Monday, November 21, 2011

The Super Committee - Much Ado About Little .


Brian’s comments on “The Super Committee:”  This is worth everyone’s time



We don’t watch that much television, but every time we turn on cable news, someone is talking about the Super Committee – the 12 members of Congress tasked to cut the deficit over the next 10 years by $1.2 trillion.


Supposedly – at least according to the talking heads – the Super Committee is the biggest and most important issue facing the economy.  One news anchor said that committee decisions will determine how retailers do this year during the holiday shopping season.  Others are trying to make the case that failure to come to agreement threatens another recession.

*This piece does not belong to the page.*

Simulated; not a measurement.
{"formula": "Cs2Hg3I8", "space_group": "Cm", "property": "relaxed structure and ground state", "method": {"name": "AM05", "program": "VASP 6.6.1", "in_general": "The crystal is relaxed with density functional theory in VASP, a plane-wave PAW code, using AM05, a GGA functional, with spin. DFT starts from a learned potential's guess (PET-MAD or PET-OMat) where that lies near the starting structure, and from the starting structure too where the guess goes far. A few collinear magnetic orders are tried wherever a moment survives, and the relaxation keeps the starting symmetry unless such an order lowers it. All this is at 0 K, for perfectly ordered crystals, without zero-point energy, spin–orbit coupling, a Hubbard U or long-range dispersion forces. VASP gives the energies, forces and stresses, and our own optimiser moves the atoms and the cell, with the stress corrected for the finite cutoff.", "caveats": ["Spin–orbit coupling, which is left out, may narrow this gap. In our tests on 207 iodides, pooled over methods from PBE and r²SCAN to hybrids and G₀W₀, it took 0.2 eV off the gap in the median, and up to 0.5."]}, "values": {"volume_Å3_per_atom": 52.95, "density_g_per_cm3": 4.54, "formation_energy_eV_per_atom": -0.717, "band_gap_eV": 1.95, "least_direct_gap_eV": 1.95, "magnetic_order": "none"}, "structure": {"cell": {"a": 7.659, "b": 22.501, "c": 8.475, "beta": 109.51}, "sites": [["Cs", "4b", 0, 0.1375, 0], ["Hg", "2a", 0.1586, 0, 0.496], ["Hg", "4b", 0.331, 0.1913, 0.6309], ["I", "2a", 0.1925, 0, 0.8238], ["I", "2a", 0.8581, 0, 0.2138], ["I", "4b", -0.012, 0.3131, 0.9722], ["I", "4b", 0.4335, 0.302, 0.5149], ["I", "4b", 0.4009, 0.0974, 0.445]], "relaxed_in": "AM05", "starting_structure": "a calculated one from the Materials Project", "before_relaxation": {"space_group": "Cm", "cell": {"a": 7.494, "b": 22.362, "c": 7.89, "beta": 109.2}, "sites": [["Cs", "4b", 0, 0.1328, 0], ["Hg", "2a", 0.2146, 0, 0.5385], ["Hg", "4b", 0.3611, 0.1924, 0.6295], ["I", "2a", 0.3013, 0, 0.9017], ["I", "2a", 0.8767, 0, 0.2675], ["I", "4b", 0.0023, 0.3075, 0.9974], ["I", "4b", 0.451, 0.306, 0.4931], ["I", "4b", 0.4538, 0.0957, 0.4472]]}}, "notes_on_the_results": {"notes": ["Relaxed Cs₂Hg₃I₈: space group Cm, 13 atoms in the primitive cell, 52.95 Å³ per atom, 4.54 g/cm³", "Neighbours: Cs has 7 I at 3.92 to 4.20 Å [1 more I at 4.76 Å]. Hg1 has 4 I (1 at 2.70, 1 at 2.71 and 2 at 2.99 Å) [HgI₄, with angles of 94, 105, 107 and 132°]. Hg2 has 4 I at 2.74 to 2.88 Å [HgI₄ tetrahedron, angles 102 to 118°]. I1 and I2 have 1 Hg at 2.70 to 2.71 Å and 2 Cs at 3.92 to 3.93 Å. I3 has 1 Hg at 2.74 Å and 3 Cs (1 at 3.96, 1 at 3.98 and 1 at 4.01 Å). I4 and I5 have 2 Hg at 2.79 to 2.99 Å (103 to 108° apart) and 1 Cs at 4.09 to 4.20 Å.", "DFT ends in this structure from a learned potential's guess, which lay near the starting structure.", "Formation energy: −0.717 eV per atom, from bcc Cs (space group Im-3m), solid Hg (space group R-3m) and solid I₂ (space group Cmce).", "Magnetism: no moments survive from a start with parallel spins.", "Band gap (AM05): 1.95 eV, direct, at Γ. Spin–orbit coupling, which is left out, may narrow this gap. In our tests on 207 iodides, pooled over methods from PBE and r²SCAN to hybrids and G₀W₀, it took 0.2 eV off the gap in the median, and up to 0.5."]}, "run_times": {"this_calculation": ["VASP, AM05 single point (13 atoms, 12 k-points, spin-polarised, light settings): 18 min on 16 vCPUs (AMD EPYC).", "The learned potential PET-OMat, finite-difference Hessian to precondition DFT's relaxation, 3 runs (13 atoms): 10 to 12 s each on 4 vCPUs, summing to 32 s.", "VASP, AM05 relaxation, 3 runs (13 atoms): from 6.4 min (12 k-points, 3 steps) to 22 min (40 k-points, 5 steps) on 16 vCPUs, summing to 39 min.", "VASP, AM05 single point with band energies (13 atoms, 15 k-points, bands at 52 k-points): 6.7 min on 16 vCPUs (AMD EPYC).", "Together these used 17 vCPU-hours."]}}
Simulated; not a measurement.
{"formula": "Mn2ZrTaO8", "space_group": "Cmmm", "property": "magnetic ground state among collinear orders", "method": {"name": "r²SCAN+U (U = 1.7 eV on Mn)", "program": "dft", "known_error": "On oxides and halides with a U in our tests, it told rightly whether a magnet has a net moment or is an antiferromagnet in 158 of 184, missed measured ordered moments by 0.3 μB on average, and gave an order to 10 of 11 that really have none. Its competing phases and elements may have used any of our builds. Put on one zero, their energies agreed within 0.13 meV per atom in nine of ten, but about one magnetic run in fifty ended in another state."}, "notes": ["The moments are spins alone, and a site's is that within a sphere whose radius is about 0.4 of its atom's shortest bond.", "The values with spin–orbit coupling rest on a further run, with no atom moved and the spins started along c. All the others leave it out."], "caution": "Some of these results are doubtful; see the notes after them.", "values": {"magnetic_order": "antiferromagnetic", "kind_of_order_is_decided_in_this_method": true, "net_moment_μB_per_formula_unit": 0.0, "site_moments_μB": {"Mn": [3.08, -3.08]}, "with_spin_orbit": {"sizes_of_spin_moments_μB": {"Mn": 3.08}}, "without_it_on_the_same_k_points": {"sizes_of_spin_moments_μB": {"Mn": 3.08}}, "list_of_orders": [{"order": "the ground state's order (spins opposed in all of the Mn–Mn pairs at 3.05 Å, all at 3.07 Å and none at 4.68 Å)", "energy_meV_per_magnetic_atom": -11.6}, {"order": "spins opposed in all of the Mn–Mn pairs at 3.05 Å, all at 3.07 Å and all at 4.68 Å", "energy_meV_per_magnetic_atom": -11.5}, {"order": "spins opposed in none of the Mn–Mn pairs at 3.05 Å, all at 3.07 Å and none at 4.68 Å", "energy_meV_per_magnetic_atom": -4.8}, {"order": "spins opposed in none of the Mn–Mn pairs at 3.05 Å, all at 3.07 Å and all at 4.68 Å", "energy_meV_per_magnetic_atom": -0.3}, {"order": "parallel spins", "energy_meV_per_magnetic_atom": 0}]}, "structure": {"cell": {"a": 6.55, "b": 6.656, "c": 6.116}, "sites": [["Mn", "4k", 0, 0, 0.2508], ["Zr", "2b", 0.5, 0, 0], ["Ta", "2c", 0.5, 0, 0.5], ["O", "4g", 0.1813, 0, 0], ["O", "4h", 0.191, 0, 0.5], ["O", "8n", 0, 0.3021, 0.2618]], "relaxed_in": "r²SCAN+U (U = 1.7 eV on Mn)", "starting_structure": "a calculated one from the Alexandria database"}, "ground_state": {"method": "r²SCAN+U", "program": "dft", "energy_above_hull_meV_per_atom": 79}, "notes_on_the_results": {"notes": ["By their coarse meshes of k-points, the list's energies can be several meV off.", "Spins are opposed in all of the Mn–Mn pairs at 3.05 Å and in all at 3.07 Å. The spins form alternating (001) layers, 3.1 Å apart.", "This is the lowest state found from 12 collinear starts. The list's distances and energies, per Mn, are from rougher runs with fewer k-points, on the structure relaxed from parallel spins. With the two compared states relaxed and with the full k-points, this state lies 6.9 meV per Mn below parallel spins. The list leaves out further states, from +2.4 up.", "The electrons with a U may settle in several states, and this is the lowest that a search found in this cell.", "The ground state's Fermi level lies about 0.6 eV above a gap of about 0.5 eV, with 1 electron between them for every 12 atoms.", "The crystal comes out as a metal with its U, which suits insulators: a U favours moments, and an order of charges or orbitals that would open a gap can be missed."]}}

Pardon me when I say – “Give me a break.”  According to the Congressional Budget Office, total federal government outlays in the next 10 years (2012-2021) are expected to be $44 trillion, while GDP will total $195 trillion.  If we assume that the committee does not raise taxes at all, which means the $1.2 trillion is all spending reduction, this would equal just 2.7% of the budget, and 0.6% of GDP.



These spending reductions represent just $2.70 out of every $100 dollars of government spending and 60 cents out of every $100 dollars of GDP.  This is miniscule – the size of a rounding error for GDP.  And remember it’s calculated over a 10-year period!


Like all government spending reductions, the impact on the out years is much larger than the impact on the early years.  In other words, spending reductions in 2012, 2013 and 2014 are much smaller.  There will be absolutely no impact on government spending in 2011 and very little impact on spending in 2012.  And if the committee fails to come to any agreement, automatic sequestration kicks in, but this won’t actually start until January 1, 2013.  So, how in the world can any of this impact retail sales over the next few months, or the economy over the next few years?



The answer – It can’t and it won’t.



However, by getting viewers to worry about it, and to tune in to watch minute by minute coverage, television helps itself.  The Super Committee has become a creature of the media, and its impact is being exaggerated by a massive amount.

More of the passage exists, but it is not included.